#### Text excerpt ####
The Hidden Truth San Jose Buyers Miss About a Housing Crash

Timothy Alston | Broker
Aegis Luxury Real Estate · DRE# 01328224
Published
February 29, 2024
Capital of Silicon Valley
No, we aren’t headed for a housing crash. The data from the Mortgage Bankers Association, the National Association of Realtors, and Black Knight all point in the same direction: today’s lending standards are tighter, housing inventory remains historically low, and homeowner equity is at an all-time high. These three conditions are the opposite of what drove the 2008 collapse.
You know how it feels when you have been watching the market for months, maybe longer, waiting for prices to drop? And every headline seems to promise a correction is coming, but the prices just keep moving? A lot of buyers in San Jose are sitting with that exact tension right now.
But here is the part most people have not stopped to think about yet: what if the crash you are waiting for cannot actually happen under today’s conditions? What would that mean for your timeline?
Why We Aren’t Looking at 2008 All Over Again
Before you can decide what to do next, it helps to understand what actually caused prices to collapse back then. Because if those conditions do not exist today, the outcome cannot be the same. Does that make sense?
In the years leading up to the crash, banks approved mortgages for almost anyone. Lending standards were so relaxed that borrowers with minimal income documentation and poor credit history qualified for large loans. When prices stopped rising, those same borrowers defaulted in huge numbers, flooding the market with foreclosures and pushing values off a cliff. That sequence of events simply does not match what San Jose real estate looks like today.
Today, getting approved for a mortgage is genuinely harder. The Mortgage Bankers Association tracks credit availability on a scale where a higher number means easier access to loans. That number peaked sharply in the mid-2000s. Today it sits far lower, meaning banks are lending to borrowers who are far more qualified. The risky loan products that triggered mass defaults are largely gone.
So here is a situation question worth sitting with: if the loans being written today are going to far more qualified borrowers, what is the realistic trigger for a wave of defaults?
Inventory Tells a Story Most Buyers Aren’t Seeing
One of the clearest reasons we aren’t headed for a crash comes down to simple supply and demand. In 2008, the market had a 10.4-month supply of unsold homes. Today that number sits at approximately 3.0 months nationwide, and in high-demand areas the supply is even tighter.
####
> _What you have to do_
Decide whether each statement below agrees with the text on a San Jose housing crash. For each one, reply yes or no and quote the words of the text that settle it.
1. Homeowner equity has fallen to its lowest level ever.
2. Before the crash, borrowers with poor credit history could qualify for large loans.
3. The market had a 10.4-month supply of unsold homes in 2008.
#### Excerpted records ####
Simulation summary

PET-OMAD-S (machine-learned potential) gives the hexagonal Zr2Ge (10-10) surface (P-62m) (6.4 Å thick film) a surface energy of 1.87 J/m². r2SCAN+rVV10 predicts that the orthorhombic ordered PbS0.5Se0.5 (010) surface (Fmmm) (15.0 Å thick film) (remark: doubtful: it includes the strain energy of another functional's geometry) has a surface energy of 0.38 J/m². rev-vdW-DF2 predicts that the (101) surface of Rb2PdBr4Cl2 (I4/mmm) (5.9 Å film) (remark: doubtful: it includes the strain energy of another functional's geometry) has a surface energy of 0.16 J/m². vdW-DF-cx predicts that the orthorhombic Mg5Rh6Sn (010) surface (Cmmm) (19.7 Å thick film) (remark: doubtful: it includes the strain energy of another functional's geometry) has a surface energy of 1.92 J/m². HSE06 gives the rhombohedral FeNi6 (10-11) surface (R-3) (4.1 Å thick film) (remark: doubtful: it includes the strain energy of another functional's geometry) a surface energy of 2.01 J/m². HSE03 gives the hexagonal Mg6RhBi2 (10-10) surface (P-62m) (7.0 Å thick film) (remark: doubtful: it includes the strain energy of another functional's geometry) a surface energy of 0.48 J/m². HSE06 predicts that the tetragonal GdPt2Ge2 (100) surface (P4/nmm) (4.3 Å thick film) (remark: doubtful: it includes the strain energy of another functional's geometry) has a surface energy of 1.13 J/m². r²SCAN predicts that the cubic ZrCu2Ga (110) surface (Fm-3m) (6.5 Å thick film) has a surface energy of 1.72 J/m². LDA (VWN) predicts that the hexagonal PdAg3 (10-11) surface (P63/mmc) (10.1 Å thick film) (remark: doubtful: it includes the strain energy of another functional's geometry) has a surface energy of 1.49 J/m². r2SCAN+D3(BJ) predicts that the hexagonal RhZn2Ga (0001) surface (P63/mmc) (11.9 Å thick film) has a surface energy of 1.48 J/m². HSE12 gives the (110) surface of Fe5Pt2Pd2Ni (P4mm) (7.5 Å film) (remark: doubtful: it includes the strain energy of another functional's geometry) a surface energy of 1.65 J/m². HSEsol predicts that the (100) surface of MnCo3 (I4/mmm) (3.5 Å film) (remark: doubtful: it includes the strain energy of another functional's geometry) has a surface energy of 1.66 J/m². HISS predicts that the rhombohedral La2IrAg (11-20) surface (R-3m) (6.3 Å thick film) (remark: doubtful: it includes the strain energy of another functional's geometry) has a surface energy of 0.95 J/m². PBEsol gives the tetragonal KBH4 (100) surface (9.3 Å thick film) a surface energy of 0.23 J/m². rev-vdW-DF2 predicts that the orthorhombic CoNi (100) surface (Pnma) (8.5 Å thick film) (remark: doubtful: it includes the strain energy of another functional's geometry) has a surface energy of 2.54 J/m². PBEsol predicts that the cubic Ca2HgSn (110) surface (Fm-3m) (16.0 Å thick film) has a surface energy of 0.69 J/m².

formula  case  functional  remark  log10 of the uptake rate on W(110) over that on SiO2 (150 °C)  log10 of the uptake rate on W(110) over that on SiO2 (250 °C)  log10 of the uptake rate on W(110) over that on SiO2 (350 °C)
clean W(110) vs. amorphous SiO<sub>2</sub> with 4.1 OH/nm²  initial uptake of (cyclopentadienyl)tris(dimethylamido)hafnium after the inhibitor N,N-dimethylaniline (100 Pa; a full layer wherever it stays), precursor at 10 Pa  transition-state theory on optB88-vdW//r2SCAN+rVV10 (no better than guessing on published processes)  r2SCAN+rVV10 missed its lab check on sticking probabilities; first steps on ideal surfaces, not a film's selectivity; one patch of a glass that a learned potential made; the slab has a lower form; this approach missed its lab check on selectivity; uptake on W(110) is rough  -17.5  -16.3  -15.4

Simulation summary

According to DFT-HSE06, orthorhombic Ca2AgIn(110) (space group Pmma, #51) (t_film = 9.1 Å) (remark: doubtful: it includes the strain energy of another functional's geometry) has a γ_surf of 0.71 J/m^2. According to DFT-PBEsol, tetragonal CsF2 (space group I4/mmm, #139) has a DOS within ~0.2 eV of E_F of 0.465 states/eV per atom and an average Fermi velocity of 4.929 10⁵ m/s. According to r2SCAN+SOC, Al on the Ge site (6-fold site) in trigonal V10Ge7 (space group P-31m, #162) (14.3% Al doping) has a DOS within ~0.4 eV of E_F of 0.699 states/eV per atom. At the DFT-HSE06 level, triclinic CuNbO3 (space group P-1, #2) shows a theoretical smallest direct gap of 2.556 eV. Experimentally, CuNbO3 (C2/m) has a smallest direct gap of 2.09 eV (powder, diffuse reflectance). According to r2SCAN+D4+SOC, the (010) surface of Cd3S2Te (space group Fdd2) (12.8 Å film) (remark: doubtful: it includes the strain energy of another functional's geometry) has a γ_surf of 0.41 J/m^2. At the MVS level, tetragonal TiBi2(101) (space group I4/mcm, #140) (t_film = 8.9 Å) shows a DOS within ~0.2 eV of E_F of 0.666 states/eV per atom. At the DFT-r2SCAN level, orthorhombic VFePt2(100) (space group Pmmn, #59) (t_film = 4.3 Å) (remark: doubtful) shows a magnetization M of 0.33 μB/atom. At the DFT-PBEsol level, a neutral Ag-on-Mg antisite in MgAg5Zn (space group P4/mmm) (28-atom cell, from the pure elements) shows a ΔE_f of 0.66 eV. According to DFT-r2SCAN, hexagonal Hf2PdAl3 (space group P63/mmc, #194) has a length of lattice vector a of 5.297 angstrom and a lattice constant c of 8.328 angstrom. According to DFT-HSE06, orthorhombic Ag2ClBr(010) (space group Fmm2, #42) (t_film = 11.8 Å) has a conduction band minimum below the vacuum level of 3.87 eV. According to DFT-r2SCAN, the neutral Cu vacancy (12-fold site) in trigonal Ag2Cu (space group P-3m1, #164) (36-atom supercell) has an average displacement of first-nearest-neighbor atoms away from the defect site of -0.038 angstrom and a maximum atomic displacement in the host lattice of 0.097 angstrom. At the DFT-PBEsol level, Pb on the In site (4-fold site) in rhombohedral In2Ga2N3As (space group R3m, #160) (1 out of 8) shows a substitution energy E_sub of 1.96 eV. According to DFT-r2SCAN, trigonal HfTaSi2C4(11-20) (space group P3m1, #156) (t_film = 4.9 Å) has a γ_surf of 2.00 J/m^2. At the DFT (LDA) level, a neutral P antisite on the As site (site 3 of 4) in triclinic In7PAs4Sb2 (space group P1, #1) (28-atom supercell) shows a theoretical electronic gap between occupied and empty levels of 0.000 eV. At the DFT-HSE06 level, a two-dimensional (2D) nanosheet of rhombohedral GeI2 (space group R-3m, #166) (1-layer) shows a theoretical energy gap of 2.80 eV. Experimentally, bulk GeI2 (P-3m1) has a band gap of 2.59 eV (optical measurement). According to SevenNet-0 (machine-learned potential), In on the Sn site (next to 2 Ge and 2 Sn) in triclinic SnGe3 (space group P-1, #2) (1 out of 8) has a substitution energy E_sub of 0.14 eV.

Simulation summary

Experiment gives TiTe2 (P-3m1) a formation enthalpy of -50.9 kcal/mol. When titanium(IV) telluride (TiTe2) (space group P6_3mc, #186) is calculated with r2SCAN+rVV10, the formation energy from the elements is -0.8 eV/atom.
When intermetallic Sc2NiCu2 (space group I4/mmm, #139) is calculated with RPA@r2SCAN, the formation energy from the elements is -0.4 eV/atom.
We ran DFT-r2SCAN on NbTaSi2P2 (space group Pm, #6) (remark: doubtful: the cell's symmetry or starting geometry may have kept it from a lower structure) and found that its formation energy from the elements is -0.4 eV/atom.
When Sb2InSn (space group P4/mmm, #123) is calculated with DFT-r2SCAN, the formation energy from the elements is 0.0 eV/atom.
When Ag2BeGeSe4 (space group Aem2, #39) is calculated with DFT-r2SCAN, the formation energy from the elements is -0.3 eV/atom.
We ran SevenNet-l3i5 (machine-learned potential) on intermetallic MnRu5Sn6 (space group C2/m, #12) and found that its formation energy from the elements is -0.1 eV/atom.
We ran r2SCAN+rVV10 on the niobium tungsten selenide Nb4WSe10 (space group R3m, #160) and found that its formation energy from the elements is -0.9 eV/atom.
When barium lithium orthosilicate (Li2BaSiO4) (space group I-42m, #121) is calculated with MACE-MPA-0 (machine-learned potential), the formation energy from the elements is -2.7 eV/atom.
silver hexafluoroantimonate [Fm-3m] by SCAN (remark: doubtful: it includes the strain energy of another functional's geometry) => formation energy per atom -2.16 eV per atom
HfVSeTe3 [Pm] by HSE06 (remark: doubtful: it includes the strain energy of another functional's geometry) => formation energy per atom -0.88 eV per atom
####
> _Task answer_
1. No: "homeowner equity is at an all-time high".
2. Yes: "borrowers with minimal income documentation and poor credit history qualified for large loans".
3. Yes: "In 2008, the market had a 10.4-month supply of unsold homes."